The European Sustainable Investment Forum said it was “very concerned” about the changes, which “mark a significant setback in ambition”. If adopted as such, the standards risk “undermining the effectiveness of the CSRD, as well as the implementation and coherence of the EU sustainable finance framework”, warned the organisation in a press statement. 

“Investors and other financial market participants need reliable and comparable sustainability-related corporate disclosures to make informed investment decisions and to comply with their own regulatory requirements stemming from the Sustainable Finance Disclosure Regulation, Benchmark Regulation, and Pillar 3 disclosure requirements,” said Eurosif.

Inconsistencies

It also warned that making climate disclosures subject to a materiality assessment was “inconsistent” with the objectives of the European Green Deal and the EU Climate law.

“We are quite disappointed with the watering down of the standards,” Axelle Blanchard, policy and research officer at law firm Frank Bold, told Sustainable Views. “We are especially concerned about the change from mandatory to materiality assessment for climate, especially GHG emissions, and social, notably own workforce data, reporting and the fact biodiversity transition plans have been made voluntary.”

“The proposal creates a lot of loopholes,” Blanchard added. She also highlighted the problems it may create with other EU legislation, such as the Corporate Sustainability Due Diligence Directive.

Members of the European parliament recently agreed that companies and financial institutions in Europe should produce climate transition plans in line with the aims of the Paris Agreement. The ESRS could, however, absolve companies from having to report on these plans. “If reporting does not follow, it is like trying to walk with only one leg,” Blanchard said.

The proposal “brushes aside the multi-stakeholder proposal from Efrag, which was meticulously developed over a three-year process in close collaboration with the commission,” WWF European Policy Office senior economist Sebastien Godinot said in a statement.

He said the alterations would not alleviate the reporting burden for companies, but would create “inconsistencies with other EU reporting requirements, increase complexity for companies, lower EU ambition compared to global reporting standards, and open the door to greenwashing”.
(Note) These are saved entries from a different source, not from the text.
Computed values

We ran transition-state theory with Eckart tunneling on PW6B95-D3(BJ)//ωB97X-D3(BJ) on SiH₂Cl₂ + Al(C₂H₅)₃ → SiHCl₂CH₂CH₃ + AlH(C₂H₅)₂ (gas-phase ligand exchange) (remark: not checked against measurements) and found that its decadic logarithm of the reaction rate constant in cm³ per molecule per second at 100 °C in the high-pressure limit is -22.7, its decadic logarithm of the reaction rate constant in cm³ per molecule per second at 200 °C in the high-pressure limit is -21.3, its decadic logarithm of the reaction rate constant in cm³ per molecule per second at 300 °C in the high-pressure limit is -20.3 and its decadic logarithm of the reaction rate constant in cm³ per molecule per second at 400 °C in the high-pressure limit is -19.6.

When the gas-phase ligand exchange GeCl4 + Al(N(CH3)2)3 → GeCl3N(CH3)2 + Al(N(CH3)2)2Cl is calculated with transition-state theory with Eckart tunneling on r2SCAN-D4//ωB97X-D3(BJ) (remark: not checked against measurements; overstated, as the saddle lies below the reactants), the decadic logarithm of the reaction rate constant in cm³ per molecule per second at 100 °C in the high-pressure limit is -15.4, the decadic logarithm of the reaction rate constant in cm³ per molecule per second at 200 °C in the high-pressure limit is -15.3, the decadic logarithm of the reaction rate constant in cm³ per molecule per second at 300 °C in the high-pressure limit is -15.3 and the decadic logarithm of the reaction rate constant in cm³ per molecule per second at 400 °C in the high-pressure limit is -15.2.

We ran transition-state theory with Eckart tunneling on PW6B95-D3(BJ)//ωB97X-D3(BJ) on the gas-phase abstraction Ir(MeCp)(chd) + OH → Ir(cyclo[C(CH2)CHCHCHCH])(chd) + H2O (chd: 1,3-cyclohexadiene) (remark: not checked against measurements) and found that its decadic logarithm of the reaction rate constant in cm³ per molecule per second at 100 °C in the high-pressure limit is -10.9, its decadic logarithm of the reaction rate constant in cm³ per molecule per second at 200 °C in the high-pressure limit is -11.3, its decadic logarithm of the reaction rate constant in cm³ per molecule per second at 300 °C in the high-pressure limit is -11.6 and its decadic logarithm of the reaction rate constant in cm³ per molecule per second at 400 °C in the high-pressure limit is -11.8.

We ran transition-state theory with Eckart tunneling on PW6B95-D3(BJ)//ωB97X-D3(BJ) on the gas-phase ligand exchange MoCl4 + SiH3N(CH3)2 → Mo(N(CH3)2)Cl3 + SiH3Cl (remark: not checked against measurements; overstated, as the saddle lies below the reactants) and found that its decadic logarithm of the reaction rate constant in cm³ per molecule per second at 100 °C in the high-pressure limit is -15.1, its decadic logarithm of the reaction rate constant in cm³ per molecule per second at 200 °C in the high-pressure limit is -15.2, its decadic logarithm of the reaction rate constant in cm³ per molecule per second at 300 °C in the high-pressure limit is -15.3 and its decadic logarithm of the reaction rate constant in cm³ per molecule per second at 400 °C in the high-pressure limit is -15.3.

We ran transition-state theory with Eckart tunneling on PW6B95-D3(BJ)//ωB97X-D3(BJ) on the gas-phase abstraction AlH(CH3)2 + Cl → AlH(CH2)(CH3) + HCl (remark: in ωB97M-V at 300 °C it's limited by collisions, so only an upper bound; overstated, as the saddle lies below the reactants; the pair may be trapped as a complex) and found that its decadic logarithm of the reaction rate constant in cm³ per molecule per second at 100 °C in the high-pressure limit is -9.3, its decadic logarithm of the reaction rate constant in cm³ per molecule per second at 200 °C in the high-pressure limit is -9.3, its decadic logarithm of the reaction rate constant in cm³ per molecule per second at 300 °C in the high-pressure limit is -9.3 and its decadic logarithm of the reaction rate constant in cm³ per molecule per second at 400 °C in the high-pressure limit is -9.3.

When the gas-phase reaction SiCl(CH3)3 + Si(OOH)(OSiH3)3 → Si(CH3)3(OOSi(OSiH3)3) + HCl (second reactant: a molecular model of a hydroperoxide; surface modeled: silica) is calculated with transition-state theory with Eckart tunneling on ωB97M-V//ωB97X-D3(BJ) (remark: not checked against measurements), the decadic logarithm of the reaction rate constant in cm³ per molecule per second at 100 °C in the high-pressure limit is -30.6, the decadic logarithm of the reaction rate constant in cm³ per molecule per second at 200 °C in the high-pressure limit is -27.7, the decadic logarithm of the reaction rate constant in cm³ per molecule per second at 300 °C in the high-pressure limit is -25.7 and the decadic logarithm of the reaction rate constant in cm³ per molecule per second at 400 °C in the high-pressure limit is -24.4.

When the gas-phase oxidative addition Rh(C2H4)(acac) + SiH2Cl2 → Rh(SiH2Cl)(C2H4)(acac)Cl (acac: acetylacetonate) is calculated with transition-state theory with Eckart tunneling on r2SCAN-D4//ωB97X-D3(BJ) (remark: the same calculation in ωB97M-V missed its lab check on rates; in ωB97M-V at 300 °C it's limited by collisions, so only an upper bound; overstated, as the saddle lies below the reactants; may be far slower at low pressure), the decadic logarithm of the reaction rate constant in cm³ per molecule per second at 100 °C in the high-pressure limit is -9.6, the decadic logarithm of the reaction rate constant in cm³ per molecule per second at 200 °C in the high-pressure limit is -9.5, the decadic logarithm of the reaction rate constant in cm³ per molecule per second at 300 °C in the high-pressure limit is -9.5 and the decadic logarithm of the reaction rate constant in cm³ per molecule per second at 400 °C in the high-pressure limit is -9.5.

When SiCl(CH₃)₃ + Si₂H₆ → SiH(CH₃)₃ + SiH₃SiH₂Cl (gas-phase ligand exchange) is calculated with transition-state theory with Eckart tunneling on r2SCAN-D4//ωB97X-D3(BJ) (remark: not checked against measurements), the decadic logarithm of the reaction rate constant in cm³ per molecule per second at 100 °C in the high-pressure limit is -39.5, the decadic logarithm of the reaction rate constant in cm³ per molecule per second at 200 °C in the high-pressure limit is -34.2, the decadic logarithm of the reaction rate constant in cm³ per molecule per second at 300 °C in the high-pressure limit is -30.7 and the decadic logarithm of the reaction rate constant in cm³ per molecule per second at 400 °C in the high-pressure limit is -28.2.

“Leaving climate reporting to the discretion of companies’ own materiality assessment raises the risk of data inconsistencies, messier reporting process and poor climate transparency,” said Jurei Yada, programme leader for EU sustainable finance at climate think-tank E3G.

Deloitte France co-managing partner for sustainability services Julien Rivals offered a more positive spin in a LinkedIn post. He suggested that “rationality and efficiency” had led to the commission’s choices.

“Is this really a pushback? Not sure at all,” he wrote. “The ESRS are still demanding and don’t miss the ambition! Yes, climate is not compulsory any longer… But it doesn’t mean that companies will not have to report!! At first view, I find the compromise quite balanced.”

The proposal is now out for public consultation for four weeks until July 7.